[Opening Given passage section]

And, let's write a function to plop the marble down at a number of positions and try to control it, plotting the results.

In [13]:
def testIt(Qnet,nTrials,nStepsPerTrial):
    xs = np.linspace(0,10,nTrials)
    plt.subplot(4,3,12)
    for x in xs:
        s = [x,0] ## 0 velocity
        xtrace = np.zeros((nStepsPerTrial,2))
        for step in range(nStepsPerTrial):
            a,_ = epsilonGreedy(Qnet,s,actions,0.0) # epsilon = 0
            s = nextState(s,a)
            xtrace[step,:] = s
        plt.plot(xtrace[:,0],xtrace[:,1])
        plt.xlim(-1,11)
        plt.ylim(-5,5)
        plt.plot([5,5],[-5,5],'--',alpha=0.5,lw=5)
        plt.ylabel('$\dot{x}$')
        plt.xlabel('$x$')
        plt.title('State Trajectories for $\epsilon=0$')
In [14]:
def setupStandardization(net, Xmeans, Xstds, Tmeans, Tstds):
    net.Xmeans = Xmeans
    net.XstdsFixed = Xstds
    net.Xconstant = [False] * len(Xmeans)
    net.TstdsFixed = net.Tstds = Tstds
    net.Tmeans = Tmeans
    net.Tconstant = [False] * len(Tstds)
In [ ]:
from IPython.display import display, clear_output
fig = plt.figure(figsize=(10,10))

gamma = 0.8        # discount factor
nTrials = 500         # number of repetitions of makeSamples-updateQ loop
nStepsPerTrial = 1000 # number of steps between new random initial states
nSCGIterations = 4  # maximum number of SCG iterations
finalEpsilon = 0.01 # value of epsilon at end of simulation. Decay rate is calculated
epsilonDecay =  np.exp(np.log(finalEpsilon)/(nTrials)) # to produce this final value
print("epsilonDecay is",epsilonDecay)

[Closing Given passage section]

**Activity**
Which parameters does the function setupStandardization take in its def line in the marble code excerpt? List all of them in order.

[Opening Data extracts section]

Computed values

| Crystal | Space group | Case | Method | Result |
|---|---|---|---|---|
| monoclinic Sc₂AlNbO₇ | C2/m, No. 12 | C2/m site ordering, fraction of unlike pairs = 0% | DFT-PBEsol | volume 13.1 Å³/atom |
| orthorhombic Mg₂FeO₄ | Cmmm, No. 65 | ferromagnetic alignment | MS-B86bl | net magnetic moment 0.29 μB/atom |
| trigonal TiMo₃V₂N₆ | P3m1, No. 156 | - | PET-OMat-S (machine-learned potential) | bulk modulus 320 GPa |
| monoclinic ordered InSe₁.₂₅S₀.₇₅ | Cm, No. 8 | Cm site ordering, fraction of unlike pairs = 40% | HSE06+D3 | density 5.192 g/cm³; mean distance to the nearest neighbour 2.461 Å; lattice constant a 22.44 Å; lattice constant b 3.849 Å; lattice constant c 7.194 Å; β of the conventional cell 102.0 ° |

Within DFT-r2SCAN, ZrCuGe in Pnma, orthorhombic (face: (2 1 0), rich: Ge) is found to have a surface energy of the lowest termination of (210) at the Ge-rich limit of 1.36 J/m² and a work function of the lowest termination of (210) at the Ge-rich limit of 4.74 eV.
Computed values

SiO2 on Si0.75Ge0.25(110) pseudomorphic to Si, Si dangling bond (backed by three Si, a centre of the Pb family) near the interface, 0.7 Å into the Si0.75Ge0.25 from interface 2, total charge +1, reaction: Si-H + H on an anion → bare Si + H2; HISS (remark: one path at one site in one model; the H2 is bound to the site; an end point may not be fully relaxed; the same calculation in HSE06 missed its lab check); energy of the reaction's starting state measured from an isolated uncharged dangling bond, H2 in vacuum and a hole at the Si0.75Ge0.25 valence-band top -0.59 eV; saddle-point energy referenced to the lone neutral dangling bond, a free H2 molecule and a hole at the Si0.75Ge0.25 VBM 0.03 eV; FS energy vs. bare neutral DB, H2(g) and a hole at the Si0.75Ge0.25 VB edge -0.12 eV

DFT results

Calculations on tetragonal PtRuW2 (P4/mmm) with SOGGA yield a volume of 14.6 Å³/atom.

Calculations on orthorhombic Ga2InAgLa (Imm2) with MS0 yield a volume of 21.9 Å³/atom.

With DD-PBE0, we obtain for monoclinic In2Sc2YN5 (Cm) (biaxial ε∥ = +3%, (001) plane) a computed smallest direct gap of 2.120 eV.

With PET-OMat-S (machine-learned potential), we obtain for orthorhombic Bi4YLa3 (Cmmm) ([100]–[001] shear strain: +6.75%) (remark: without LO-TO splitting) a highest zone-center phonon frequency of 152 cm-1.

Calculations on orthorhombic AgGe2SiP4 (Fmm2) with SevenNet-0 (machine-learned potential) (remark: doubtful: it relaxed to a cell whose proportions differ from the given one's by over 8%) yield a lowest optical phonon at the zone centre (negative if imaginary) of 46.12 cm⁻¹.

With r2SCAN, we obtain for tetragonal cadmium cyanamide (CdCN2) (I-4m2) (remark: without LO-TO splitting) a highest zone-center phonon frequency of 2076 cm-1.

As measured, unstrained Li2O (Fm-3m) has a band gap of 8.0 eV (single crystal). Calculations on Li2O (Fm-3m) (+3% uniaxial strain along [001]) with HSE06 yield a computed band gap of 6.54 eV.

Calculations on monoclinic Ag6AsPS8 (Pm) (-2.4% uniaxial strain parallel to [100]) with r2SCAN yield a lowest optical phonon at the zone centre (negative if imaginary) of 24.79 cm⁻¹.

With GFN1-xTB (tight binding), we obtain for hexagonal germanium carbide (GeC) (P-6m2) (biaxial ε∥ = -3%, (0001) plane) a lowest optical phonon at the zone centre (negative if imaginary) of 93.05 cm⁻¹.

With rVV10, we obtain for trigonal ZrMo2S3Te3 (P3m1) (keeping the Hf2ZrS3Te3 lattice) a net magnetic moment of 0.24 μB/atom.

With PET-OMAD-S (machine-learned potential), we obtain for trigonal V2Ti4CN5 (P3m1) a shear modulus (Hill average) of 149.9 GPa, a Young's modulus (Hill average) of 379.5 GPa, an elastic constant C11 of 518.6 GPa, an elastic constant C12 of 166.4 GPa, an elastic constant C13 of 124.2 GPa and an elastic constant C33 of 565.4 GPa.

As measured, ZrZn2 (Fd-3m) has a volume of 16.86 Å³/atom (diffraction). Calculations on ZrZn2 (P-62m) with SCAN+rVV10 yield a volume of 16.5 Å³/atom.

With PET-MAD-S 1.6 (machine-learned potential), we obtain for Au2HgSnTe4 (I-42m) (remark: without LO-TO splitting) a highest zone-center phonon frequency of 169 cm-1.

With HSE03, we obtain for orthorhombic RbK3Cl4F4 (Amm2) a volume of 23.6 Å³/atom.

Calculations on triclinic CdCu2GeSeS3 (P1) with PBEsol yield a computed band gap of 0.23 eV.

With HSE06, we obtain for Zr4AlAsN2 (P-6m2) (on the lattice of Ti4AlAsN2) a density of states within about 0.2 eV of the Fermi level of 0.248 states/eV per atom.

When holes in CdC7H2O6·3H2O (P1) is calculated with r2SCAN+SOC, the Seebeck coefficient at 600 K (doping 1e+18 per cm³) is 765 μV/K, the Seebeck coefficient at 600 K (doping 1e+19 per cm³) is 567 μV/K, the Seebeck coefficient at 600 K (doping 1e+20 per cm³) is 369 μV/K and the Seebeck coefficient at 600 K (doping 1e+21 per cm³) is 172 μV/K. When Ta4Ir5Sb5 (I-4) is calculated with r²SCAN, the largest Pockels coefficient is 0.54 pm/V, the largest n3r is 34.7 pm/V and the largest n3r over the permittivity along the field is 1.57 pm/V.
DFT results

| Crystal | Symmetry | System | Theory | Result |
|---|---|---|---|---|
| monoclinic MgSn4PbSe6 | P2/m | - | optB88-vdW | formation enthalpy -0.68 eV/atom |
| ZnWO4 | P2/c | +1% uniaxial strain along [001] | DFT-HSE06 | calculated band gap 4.46 eV |
| cubic IrTi | Pm-3m | - | rSCAN | average DOS within approximately ±0.2 eV of the Fermi level 1.516 states/eV per atom; average electron speed at the Fermi level 3.491 10⁵ m/s |
| C5FeSe5 | C2/c | +1% biaxial strain in the (100) plane | DFT-HSE06 | calculated band gap 2.23 eV |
DFT results

Within PBE0-D3(BJ)//ωB97X-D3(BJ), the gas-phase dissociation WO2Et2 → WO2Et + C2H5 (remark: not checked against measurements) is found to have a bond dissociation energy (BDE) at 0 K of 3.14 eV.

a superlattice of alternating (111) layers of perovskite SrTiO3 and LaScO3 (1 and 1 cation planes in turn, stress-free, space group Pc, pseudocubic axes a ≤ b ≤ c) was studied in DFT (LDA) (remark: the same calculation in r2SCAN+rVV10 missed its lab check; the cell is polar, so this may be a frozen ferroelectric's response; omits the quantum motion that keeps real SrTiO3 non-polar), where its soft-mode frequency along the a axis equals 139 cm-1, its soft-mode frequency (E ∥ b) equals 167 cm-1, its soft phonon frequency for polarization along c equals 167 cm-1, its proportion of the ionic dielectric response along a arising from the soft phonon equals 0.12, its fraction of the b-axis ionic permittivity due to the soft mode equals 0.14 and its soft-mode fraction of the ionic dielectric constant along c equals 0.14.

The reaction CH3* + H* → CH4(g) (recombinative desorption) at two bonded surface atoms (Ga-CH3 and As-H) on otherwise clean In0.5Ga0.5As(110) surface (periodic surface cell, 1.46 nm²) was studied in rev-vdW-DF2//r²SCAN+rVV10 (remark: r2SCAN+rVV10 missed its lab check on barriers; a higher saddle may lie on the way; one random arrangement of the alloy), where its activation energy equals 1.40 eV and its backward barrier from the adsorbed products equals 1.89 eV.

Within r²SCAN on HSE06 geometries, the F(i)–C(O) center in low quartz (SiO2) (charge 0, spin 1/2, about C1 symmetry, nucleus: Si with 3 O at 1.61 Å and 1 C at 1.82 Å, 1.82 Å from the atom with the most spin, mean of 2 alike) (remark: the isotropic part lacks core polarization) is found to have a ²⁹Si Fermi contact term of 52.4 MHz and an anisotropic ²⁹Si hyperfine constant b (A∥ = a + 2b) of -2.10 MHz.

Within ωB97M-V//ωB97X-D3(BJ), the gas-phase dissociation Cu(OH)(Me-amd) → Cu(Me-amd) + OH (Me-amd: N,N'-dimethylacetamidinato) (remark: not checked against measurements) is found to have a bond dissociation energy (BDE) at 0 K of 3.16 eV.

The etch step (*Ge)(*GeH)(*Si)SiH + H2O2(g) → (*Ge)(*GeH)SiH(OH) + *Si(OH) (H2O2 breaking the Si-Si back bond) on H-terminated Si0.5Ge0.5(100)-(2×1) with one H per dimer atom (target Si bound before the step to H at 1.49 Å, another Si at 2.36 Å and two Ge neighbours at 2.40 and 2.45 Å, 2.36 Å bond severed, in-plane cell area 1.22 nm²) was studied in r²SCAN+rVV10 (remark: not checked against measurements; one random arrangement of the alloy), where its energy change on forming the product from the separated reactants equals -4.29 eV.

Within HISS, the Cl_O defect in a-In-Ga-Zn-O with a cation ratio of In:Ga:Zn = 1:3:2 (on the oxygen site formerly bound to gallium at 1.84 and 2.01 Å and to zinc at 1.98 and 2.16 Å, Fermi energy at the conduction band edge, with respect to ½Cl2 and ½O2) (remark: a learned potential made the glass; not checked against measurements; one site in one model; a lower form of another sort isn't counted) is found to have a formation energy in charge state +1 of 3.65 eV.

the electron-attachment-induced cleavage of vapor-phase GeHF2Cl into neutral GeHF2 and the atomic chlorine anion was studied in CCSD(T)//ωB97X-D3(BJ) (remark: not checked against measurements), where its thermochemical threshold Eth(0 K) equals 0.65 eV.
First-principles data

We ran r2SCAN meta-GGA on the point defect Nb_{Si} in copper metasilicate [Pmma] (1/8 substitution) (remark: not the ground state) and found that its total spin magnetic moment of the cell is 7 μ_B and its highest spin magnetic moment among all atomic sites is 0.683 μ_B.
We ran r2SCAN meta-GGA on an AlPd₅Mg₂(100) slab [Pbam] (film 13.5 angstroms in thickness) and found that its specific surface energy is 1.63 J/m^2.
We ran r²SCAN+D3(BJ) on TiZrHfTe₆ [Cm] and found that its a is 15.02 angstrom, its b-axis length is 3.907 angstrom, its c is 9.516 angstrom, its density is 6.765 g/cm^3, its mean nearest-neighbour (NN) spacing is 2.827 angstrom and its lattice parameter β (conventional cell) is 107.8 degrees.
We ran mBEEF on a Zr₃Y(0001) slab [P6₃/mmc] (film 10.4 angstroms in thickness) (remark: doubtful: it includes the strain energy of another functional's geometry) and found that its specific surface energy is 1.38 J/m^2.
We ran HSE06 hybrid DFT on KDP-type H₆AsNO₄ and found that its theoretical largest energy gap near the Fermi level is 6.332 eV and its theoretical energy of the lowest unoccupied state relative to the highest occupied state is 6.332 eV.
When a PtFeHf₂Sb₂(110) slab [I4̄2d] (film 8.8 angstroms in thickness) is calculated with LDA+U (remark: doubtful: it includes the strain energy of another functional's geometry), the specific surface energy is 1.93 J/m^2.
When the point defect v_{Ge}⁰ (next to 5 Ge, 4 Ti and 1 V) in VTi₂Ge₆ [C222] (36-atom simulation cell, with respect to the elemental phases) is calculated with r2SCAN meta-GGA, the E_form is 1.69 eV.
When Nb₁₂Ti₂Ta [I4/m] is calculated with SevenNet-0 (machine-learned potential), the Debye temperature from elastic constants is 126.0 K.
We ran r²SCAN+D3(BJ)+SOC on an In₃Rh₇(100) slab [C2/m] (film 13.7 angstroms in thickness) (remark: doubtful: it includes the strain energy of another functional's geometry) and found that its specific surface energy is 2.01 J/m^2.
We ran HSE06 hybrid DFT on Hf3N [R-3c] and found that its DOS near EF (about ±0.4 eV) is 0.478 states/eV per atom.
When Zn₈Hg₂S₂Te₅Se₃ [C2] is calculated with DFT (PBEsol), the CBM effective mass is 0.06 m0.
When Al₂Li₂SeS₃ [C2] is calculated with DFT (PBEsol), the CBM effective mass is 0.42 m0.
We ran r2SCAN meta-GGA on a (112̄0)-oriented slab of CuYP (film thickness ~8 Å, plane indexed on the ordered lattice, Co replacing the outermost Cu atoms) and found that its DOS near EF (about ±0.2 eV) is 0.351 states/eV per atom, its spin polarisation in the vicinity of the Fermi level is -43.21 % and its highest spin magnetic moment among all atomic sites is 1.534 μ_B.
We ran HSE06 hybrid DFT on the point defect Ca_{Pt} (site 3 of 3) in platinum monosulfide [P4₂/m] (Ca doping level: 3.12%) and found that its a is 6.459 angstrom, its c is 6.637 angstrom, its doped-site bond distance d_avg, averaged over the 4 nearest neighbours is 2.637 angstrom and its relative change in volume per atom is 1.448 %.
When WTa₃Ca₃N₇Cl [R3m] (distant dopant pair) is calculated with DFT-LDA, the DOS near EF (about ±0.4 eV) is 0.290 states/eV per atom.
When the point defect Sb_{Se} (site 1 of 6) in a sheet of Mo₄WS₄Se₆ (1/12 substitution) is calculated with MS1 (remark: doubtful: it includes the strain energy of another functional's geometry), the substitution energy E_sub is 2.00 eV.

[Closing Data extracts section]

**Exercise result**
net, Xmeans, Xstds, Tmeans, Tstds